Course Philosophy
This is a course about how to use language to cause things to happen.
It is designed in recognition of two principles. First, language is used constantly in ways that are not encapsulated by traditional academic writing, including blogs, texts, tweets, speeches, YouTube videos, arguments at Speaker’s Circle, funny t-shirts, and many others. Second, people live and die by language events. As modern media have made the widespread dissemination of language possible to many people, language has taken an overt role in geopolitical realities. In particular, the Internet has grown into a locus for terrorist groups to perpetuate their activities and for responses to them. On a broader view of language, events like September 11, attacks on Afghan presidential candidates, U.S. troop surges in OIF and OEF, and many other events can be seen as linguistic acts with underlying rhetorical intentions.
Our class will try to reconcile these language roles. On one level, we will focus on rhetoric related to the Global War on Terror, including declassified Al-Qaeda documents, U.S. policy statements, and philosophical arguments on morality in modern warfare. On another, we will use multiple approaches to language as a means to deconstruct this rhetoric, including uses of various media and disciplinary strategies. In addition to traditional writing, you will work significantly with new media (web sites, video, audio files, wikis) and often in small-group practicum activities.
This is an ambitious design that—I think—will cover a much broader range of topics than the typical composition class. It will, at least, be relevant. If it is successful, I believe it will give you access to an array of rhetorical strategies for constructing and deconstructing composition in whatever form it takes.
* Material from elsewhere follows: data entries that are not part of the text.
Computed values

compound & symmetry & case & method & remark & result \\
\hline
V$_{3}$Pt & Pm$\bar{3}$m, no. 221 & - & PBEsol & - & N(E) within ~0.2 eV of E$_{F}$ 1.539 states/eV per atom; ⟨v$_{F}$⟩ 2.776 10⁵ m/s \\
Mn3CoRuGe3 & P6322, hexagonal & - & MACE-MPA-0 (machine-learned potential) & - & bulk modulus B$_{0}$ 140 GPa \\
Zr$_{3}$Pd$_{2}$NiAl$_{3}$ & P$\bar{6}$2m, no. 189 & -1% [11$\bar{2}$0] uniaxial strain & PBEsol & - & N(E) within ~0.2 eV of E$_{F}$ 0.491 states/eV per atom; strain-induced change in total energy 0.869 meV per atom; uniaxial tensile stress (negative in compression) -1.188 GPa \\
Ta2WGe2 & P4/mbm & +3% biaxial strain in the (001) plane, other dimensions held & HSE06 & - & N(E) within ~0.2 eV of E$_{F}$ 0.435 states/eV per atom \\
Ga$_{2}$BN$_{2}$Sb & P3m1, no. 156 & - & rev-vdW-DF2 & - & N(E) within ~0.4 eV of E$_{F}$ 0.116 states/eV per atom \\
ZrSeTe & I2$_{1}$2$_{1}$2$_{1}$, no. 24 & +1% [010] uniaxial strain & r²SCAN & - & absorption edge at α = 10 μm⁻¹ 1.930 eV; reflectance at 589 nm 29.94 %; optical constant n at 589 nm 3.336; imaginary part of the refractive index at 589 nm 0.495; optical constant n at 193 nm 1.543; imaginary part of the refractive index at 193 nm 1.149 \\
Mo$_{3}$Pt$_{2}$NiSi$_{3}$ & P3m1, no. 156 & - & PBEsol & without LO-TO splitting & highest phonon wavenumber at q = 0 (without LO–TO splitting) 358 cm^-1 \\
C$_{6}$H$_{4}$N$_{2}$O & P2$_{1}$/c, no. 14 & under an applied pressure of 0.5 GPa & r²SCAN+D3(BJ) & - & calculated direct band gap 2.699 eV \\
RbKZnTe & F-43m & - & PET-MAD-S 1.6 (machine-learned potential) & - & longitudinal acoustic velocity (polycrystalline average) 2.766 km s⁻¹; S-wave velocity of the polycrystalline material 1.543 km s⁻¹; elastic Debye temperature θ$_{D}$ 152.9 K \\
K2PbAs2 & Ibam & - & mBJ & - & m$_{e}$* 1.47 m₀ \\
Zr$_{8}$NiPtGa$_{2}$ & P422, no. 89 & - & PBEsol & - & mean atomic volume 19.3 Å³ per atom \\
InGeP & P3m1, no. 156 & - & PBEsol & - & bulk modulus B$_{0}$ 65 GPa \\
HfCo$_{8}$ & I4/mmm, no. 139 & without spin polarization & PBEsol & - & N(E) within ~0.4 eV of E$_{F}$ 2.128 states/eV per atom; ΔE vs. the FM-initialized calculation 124.8 meV per Co atom \\
Ti$_{3}$NbCu$_{2}$ & P4/mmm, no. 123 & (100) in-plane biaxial strain of +1.2% & vdW-DF-C09 & - & N(E) within ~0.2 eV of E$_{F}$ 1.448 states/eV per atom \\
MnFe$_{4}$Co$_{2}$Pt & I4/mmm, no. 139 & at the lattice parameters of MnFe$_{4}$Co$_{2}$Ni & rVV10 & - & total magnetic moment per atom 2.11 μB per atom \\
Na$_{3}$MoO$_{4}$ & I$\bar{4}$2m, no. 121 & - & TM & doubtful & hole effective mass m$_{h}$* harmonically averaged over directions 4.219 m₀ \\
BaSr$_{2}$MgTe$_{4}$ & P2/m, no. 10 & - & r²SCAN & - & lowest zone-center optical phonon frequency (negative if imaginary) 34.76 cm^-1 \\
CIAs & Pmmn, no. 59 & - & TASK & - & m$_{e}$* 1.07 m₀ \\
Ga$_{3}$AlPAs$_{3}$ & Pmm2, no. 25 & ε = +3% along [100], all other strain components zero & HSE06 & - & calculated energy gap 1.66 eV \\
ZrPt2 & Immm & - & HSE06 & - & N(E) within ~0.2 eV of E$_{F}$ 0.408 states/eV per atom; ⟨v$_{F}$⟩ 4.874 10⁵ m/s \\
Ga$_{4}$Al$_{3}$P$_{2}$As$_{5}$ & Imm2, no. 44 & - & GFN1-xTB (tight binding) & - & mean atomic volume 22.6 Å³ per atom \\
AlSe$_{2}$ & Pa$\bar{3}$, no. 205 & - & PBEsol+D3(BJ) & doubtful: it includes the strain energy of another functional's geometry & formation energy per atom -0.53 eV/atom \\
Hf$_{4}$Nb$_{4}$Mo & I4/mmm, no. 139 & -1.2% [100] uniaxial strain & r²SCAN & - & N(E) within ~0.2 eV of E$_{F}$ 1.408 states/eV per atom; strain-induced change in total energy 1.355 meV per atom; uniaxial tensile stress (negative in compression) -1.725 GPa \\
WPt$_{6}$Zn & P4/mmm, no. 123 & - & SevenNet-0 (machine-learned potential) & - & shear modulus (VRH average) 50.01 GPa; VRH-averaged elastic modulus E 139.1 GPa; C11 257.6 GPa; C12 191.1 GPa; C13 193.8 GPa; C33 242.9 GPa \\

Learning Objectives and Outcomes
By the end of the semester, you should:
- develop a “toolkit” of approaches to recognize and deconstruct rhetoric in multiple forms
- have limited experience in a number a rhetorical formats, including traditional academic writing, public speaking, and computer-based tools
- know broadly about the philosophical content of the course, in particular just war theory and the development of extremist movements in Islam
- have an increased critical apparatus for responding to the rhetorics you face regularly
- feel more comfortable constructing arguments than you did at the beginning of the semester
- feel more comfortable doing traditional academic writing than you did at the beginning of the semester, and
- be prepared to transfer this knowledge to other MU courses.